YOUR INSTRUCTIONS:
Use the text on audience engagement to answer these questions.
(a) What do organizations think engaged customers will result in?
(b) Where should engagement be implemented and measured for it to have a meaningfully positive business impact?
(c) What are consumers able to choose when a complete view of the customer is built at all touch points?
--- EXTRACT TO READ Enclosed Below ---
Audience or customer engagement is one of those terms that seems to get bandied around everywhere at the moment. Engaged customers, organisations think, will result in a better return on investment. Tell Marketing to sort it out and we’ll reap the benefits! The pure truth is audience engagement IS essential to any digital strategy; the inconvenient truth is that it takes more than a memo to one team to deliver it successfully. To have a meaningfully positive business impact, engagement should be implemented and measured across your entire company. Building a complete view of your customer at all touch points puts the power back with the consumer, letting them choose how and when to engage with your brand.
--- End of Enclosed EXTRACT TO READ ---
--- DATA PROVIDED Enclosed Below ---
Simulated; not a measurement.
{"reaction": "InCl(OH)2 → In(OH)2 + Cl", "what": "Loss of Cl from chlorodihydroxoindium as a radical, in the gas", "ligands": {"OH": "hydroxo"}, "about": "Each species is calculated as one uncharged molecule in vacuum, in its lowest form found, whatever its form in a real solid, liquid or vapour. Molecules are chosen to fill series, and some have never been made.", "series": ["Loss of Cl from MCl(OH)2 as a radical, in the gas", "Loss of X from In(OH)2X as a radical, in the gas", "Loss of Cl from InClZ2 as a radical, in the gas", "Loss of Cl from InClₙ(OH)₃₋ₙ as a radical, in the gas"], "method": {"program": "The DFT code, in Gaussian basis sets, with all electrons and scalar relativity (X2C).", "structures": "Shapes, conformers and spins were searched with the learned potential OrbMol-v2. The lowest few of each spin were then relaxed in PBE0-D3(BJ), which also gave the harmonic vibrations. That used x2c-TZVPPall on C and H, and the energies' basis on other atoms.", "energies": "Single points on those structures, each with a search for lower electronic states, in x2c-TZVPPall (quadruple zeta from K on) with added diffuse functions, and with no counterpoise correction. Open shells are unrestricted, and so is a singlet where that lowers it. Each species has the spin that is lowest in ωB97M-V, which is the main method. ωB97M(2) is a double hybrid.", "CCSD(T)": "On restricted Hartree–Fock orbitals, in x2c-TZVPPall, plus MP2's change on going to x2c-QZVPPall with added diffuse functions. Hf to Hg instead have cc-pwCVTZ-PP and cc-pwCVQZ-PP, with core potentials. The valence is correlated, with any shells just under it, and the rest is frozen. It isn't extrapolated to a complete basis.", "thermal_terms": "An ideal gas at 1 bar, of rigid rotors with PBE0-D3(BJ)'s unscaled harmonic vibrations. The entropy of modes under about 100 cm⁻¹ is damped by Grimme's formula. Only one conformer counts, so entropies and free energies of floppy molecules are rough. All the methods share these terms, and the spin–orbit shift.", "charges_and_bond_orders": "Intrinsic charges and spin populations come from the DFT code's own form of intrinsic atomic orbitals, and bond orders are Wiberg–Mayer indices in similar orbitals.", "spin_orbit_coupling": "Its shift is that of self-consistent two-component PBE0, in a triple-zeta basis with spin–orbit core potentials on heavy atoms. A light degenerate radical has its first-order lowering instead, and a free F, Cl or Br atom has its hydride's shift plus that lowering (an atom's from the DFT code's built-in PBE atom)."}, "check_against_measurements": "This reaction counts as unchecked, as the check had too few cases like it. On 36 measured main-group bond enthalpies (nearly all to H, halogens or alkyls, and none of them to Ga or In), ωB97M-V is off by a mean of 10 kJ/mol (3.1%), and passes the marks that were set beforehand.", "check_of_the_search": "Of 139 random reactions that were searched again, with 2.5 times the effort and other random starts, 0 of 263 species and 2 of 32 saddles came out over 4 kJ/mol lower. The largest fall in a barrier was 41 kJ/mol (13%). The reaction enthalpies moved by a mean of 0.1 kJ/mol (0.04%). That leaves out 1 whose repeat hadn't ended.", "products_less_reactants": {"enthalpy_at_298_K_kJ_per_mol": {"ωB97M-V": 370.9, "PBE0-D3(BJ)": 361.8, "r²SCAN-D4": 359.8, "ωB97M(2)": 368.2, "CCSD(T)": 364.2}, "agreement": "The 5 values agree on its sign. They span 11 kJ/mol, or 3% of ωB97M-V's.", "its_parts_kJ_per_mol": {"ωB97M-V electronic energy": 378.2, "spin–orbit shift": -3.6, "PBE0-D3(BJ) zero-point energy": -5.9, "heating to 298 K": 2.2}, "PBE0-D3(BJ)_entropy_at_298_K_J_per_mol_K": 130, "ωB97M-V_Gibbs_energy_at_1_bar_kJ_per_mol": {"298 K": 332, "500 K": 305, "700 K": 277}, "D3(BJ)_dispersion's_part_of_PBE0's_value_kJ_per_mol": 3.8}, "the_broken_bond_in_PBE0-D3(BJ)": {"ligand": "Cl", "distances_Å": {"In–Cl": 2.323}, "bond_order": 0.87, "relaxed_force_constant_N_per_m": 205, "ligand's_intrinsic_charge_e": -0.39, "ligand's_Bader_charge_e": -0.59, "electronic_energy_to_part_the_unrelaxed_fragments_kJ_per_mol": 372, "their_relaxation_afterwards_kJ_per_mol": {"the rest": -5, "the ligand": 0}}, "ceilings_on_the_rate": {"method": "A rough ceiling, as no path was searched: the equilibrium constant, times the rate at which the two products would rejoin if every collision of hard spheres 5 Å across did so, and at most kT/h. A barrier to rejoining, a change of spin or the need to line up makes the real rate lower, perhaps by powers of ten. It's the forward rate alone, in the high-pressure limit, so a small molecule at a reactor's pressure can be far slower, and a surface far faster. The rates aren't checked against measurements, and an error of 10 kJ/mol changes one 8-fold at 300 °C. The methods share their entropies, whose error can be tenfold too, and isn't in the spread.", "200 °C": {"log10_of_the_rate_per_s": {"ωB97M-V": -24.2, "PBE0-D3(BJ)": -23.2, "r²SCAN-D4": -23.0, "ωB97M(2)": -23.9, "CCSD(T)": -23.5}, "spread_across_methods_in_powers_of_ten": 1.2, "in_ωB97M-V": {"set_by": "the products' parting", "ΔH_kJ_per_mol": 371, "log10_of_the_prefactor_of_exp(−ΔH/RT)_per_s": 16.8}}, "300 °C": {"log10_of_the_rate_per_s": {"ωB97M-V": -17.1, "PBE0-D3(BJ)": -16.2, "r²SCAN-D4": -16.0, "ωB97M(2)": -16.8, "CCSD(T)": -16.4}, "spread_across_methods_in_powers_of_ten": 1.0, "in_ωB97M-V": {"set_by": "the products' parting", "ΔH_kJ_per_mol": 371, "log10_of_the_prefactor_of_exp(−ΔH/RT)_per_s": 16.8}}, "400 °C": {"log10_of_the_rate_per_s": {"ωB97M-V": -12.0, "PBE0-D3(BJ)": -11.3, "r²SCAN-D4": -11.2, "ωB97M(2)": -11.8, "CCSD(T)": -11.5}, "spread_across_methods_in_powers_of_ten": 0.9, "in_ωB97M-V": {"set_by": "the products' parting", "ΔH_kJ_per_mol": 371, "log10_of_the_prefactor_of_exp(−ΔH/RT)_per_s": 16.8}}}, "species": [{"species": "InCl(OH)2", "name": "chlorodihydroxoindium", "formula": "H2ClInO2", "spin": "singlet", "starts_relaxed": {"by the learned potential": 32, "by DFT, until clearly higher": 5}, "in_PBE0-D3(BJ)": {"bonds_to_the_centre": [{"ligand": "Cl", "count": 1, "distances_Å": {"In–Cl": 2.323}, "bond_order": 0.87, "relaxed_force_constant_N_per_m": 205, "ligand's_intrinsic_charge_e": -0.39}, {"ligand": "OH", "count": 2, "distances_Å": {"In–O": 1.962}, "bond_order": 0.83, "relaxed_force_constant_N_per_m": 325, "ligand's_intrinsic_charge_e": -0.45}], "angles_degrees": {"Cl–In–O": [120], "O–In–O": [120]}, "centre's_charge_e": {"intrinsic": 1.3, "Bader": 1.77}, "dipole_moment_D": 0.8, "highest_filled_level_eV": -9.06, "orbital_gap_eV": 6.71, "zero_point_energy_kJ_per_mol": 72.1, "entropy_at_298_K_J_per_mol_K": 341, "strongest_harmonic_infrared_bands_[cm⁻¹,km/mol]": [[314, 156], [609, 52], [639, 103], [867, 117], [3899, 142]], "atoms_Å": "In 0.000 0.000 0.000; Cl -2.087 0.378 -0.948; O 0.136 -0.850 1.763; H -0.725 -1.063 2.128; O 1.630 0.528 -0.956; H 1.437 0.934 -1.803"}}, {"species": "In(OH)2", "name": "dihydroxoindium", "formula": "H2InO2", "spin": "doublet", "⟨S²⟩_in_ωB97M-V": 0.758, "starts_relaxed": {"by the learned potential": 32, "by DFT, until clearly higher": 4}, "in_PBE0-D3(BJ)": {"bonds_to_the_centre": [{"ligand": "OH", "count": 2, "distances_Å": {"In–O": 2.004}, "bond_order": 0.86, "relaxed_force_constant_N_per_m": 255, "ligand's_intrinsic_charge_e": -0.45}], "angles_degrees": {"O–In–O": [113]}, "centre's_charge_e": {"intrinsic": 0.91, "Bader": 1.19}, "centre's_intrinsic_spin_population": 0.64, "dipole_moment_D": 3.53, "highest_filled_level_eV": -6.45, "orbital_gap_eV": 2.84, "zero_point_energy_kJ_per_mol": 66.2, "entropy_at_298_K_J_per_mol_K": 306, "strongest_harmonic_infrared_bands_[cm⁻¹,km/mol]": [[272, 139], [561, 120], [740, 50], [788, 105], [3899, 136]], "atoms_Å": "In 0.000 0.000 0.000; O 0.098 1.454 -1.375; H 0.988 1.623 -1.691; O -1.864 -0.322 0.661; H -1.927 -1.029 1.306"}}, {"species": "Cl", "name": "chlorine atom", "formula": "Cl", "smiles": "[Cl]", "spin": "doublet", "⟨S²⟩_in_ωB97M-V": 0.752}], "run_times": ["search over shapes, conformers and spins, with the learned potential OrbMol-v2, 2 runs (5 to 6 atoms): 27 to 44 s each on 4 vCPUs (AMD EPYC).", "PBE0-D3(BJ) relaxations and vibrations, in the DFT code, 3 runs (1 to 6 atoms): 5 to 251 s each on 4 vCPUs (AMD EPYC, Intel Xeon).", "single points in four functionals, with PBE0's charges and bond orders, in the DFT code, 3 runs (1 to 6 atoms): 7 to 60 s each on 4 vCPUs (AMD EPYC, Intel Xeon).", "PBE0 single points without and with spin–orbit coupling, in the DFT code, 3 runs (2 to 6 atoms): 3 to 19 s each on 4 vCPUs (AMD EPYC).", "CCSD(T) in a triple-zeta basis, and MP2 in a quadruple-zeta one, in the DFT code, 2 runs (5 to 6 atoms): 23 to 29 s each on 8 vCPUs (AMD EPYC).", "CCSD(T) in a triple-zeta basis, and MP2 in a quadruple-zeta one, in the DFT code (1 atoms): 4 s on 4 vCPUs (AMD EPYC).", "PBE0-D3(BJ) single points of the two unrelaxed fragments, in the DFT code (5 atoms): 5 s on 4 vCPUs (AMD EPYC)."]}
--- End of Enclosed DATA PROVIDED ---
ANSWER TO THIS TASK:
(a) A better return on investment.
(b) Across the entire company.
(c) How and when to engage with the brand.